What to do ->
Go through the listing below. Copy each line that has the string "According".

Given material ->

Simulation summary

According to hybrid DFT (HSE06), Mg2Zn3SSe4 in R3m, no. 160 (+0.8% biaxial strain in the (10-10) plane) has a mean atomic volume of 23.9 Å³/atom.

According to DFT (r2SCAN), body-centered tetragonal indium has a DOS within ~0.2 eV of EF of 0.407 states/eV per atom, a mean Fermi velocity ⟨vF⟩ of 16.14 10⁵ m/s, an isotropically averaged Drude plasma energy of 10.64 eV, an intraband plasma frequency ωp (E ∥ ab) of 10.44 eV, an unscreened plasma frequency along c of 11.01 eV and a bulk resistivity × MFP, directional mean of 7.477 10⁻¹⁶ Ω m². Experimentally, In (I4/mmm) has a plasma energy of 10.9 eV (unrestricted Drude plus two-Lorentz fit).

Written reply ->
According to hybrid DFT (HSE06), Mg2Zn3SSe4 in R3m, no. 160 (+0.8% biaxial strain in the (10-10) plane) has a mean atomic volume of 23.9 Å³/atom.
According to DFT (r2SCAN), body-centered tetragonal indium has a DOS within ~0.2 eV of EF of 0.407 states/eV per atom, a mean Fermi velocity ⟨vF⟩ of 16.14 10⁵ m/s, an isotropically averaged Drude plasma energy of 10.64 eV, an intraband plasma frequency ωp (E ∥ ab) of 10.44 eV, an unscreened plasma frequency along c of 11.01 eV and a bulk resistivity × MFP, directional mean of 7.477 10⁻¹⁶ Ω m². Experimentally, In (I4/mmm) has a plasma energy of 10.9 eV (unrestricted Drude plus two-Lorentz fit).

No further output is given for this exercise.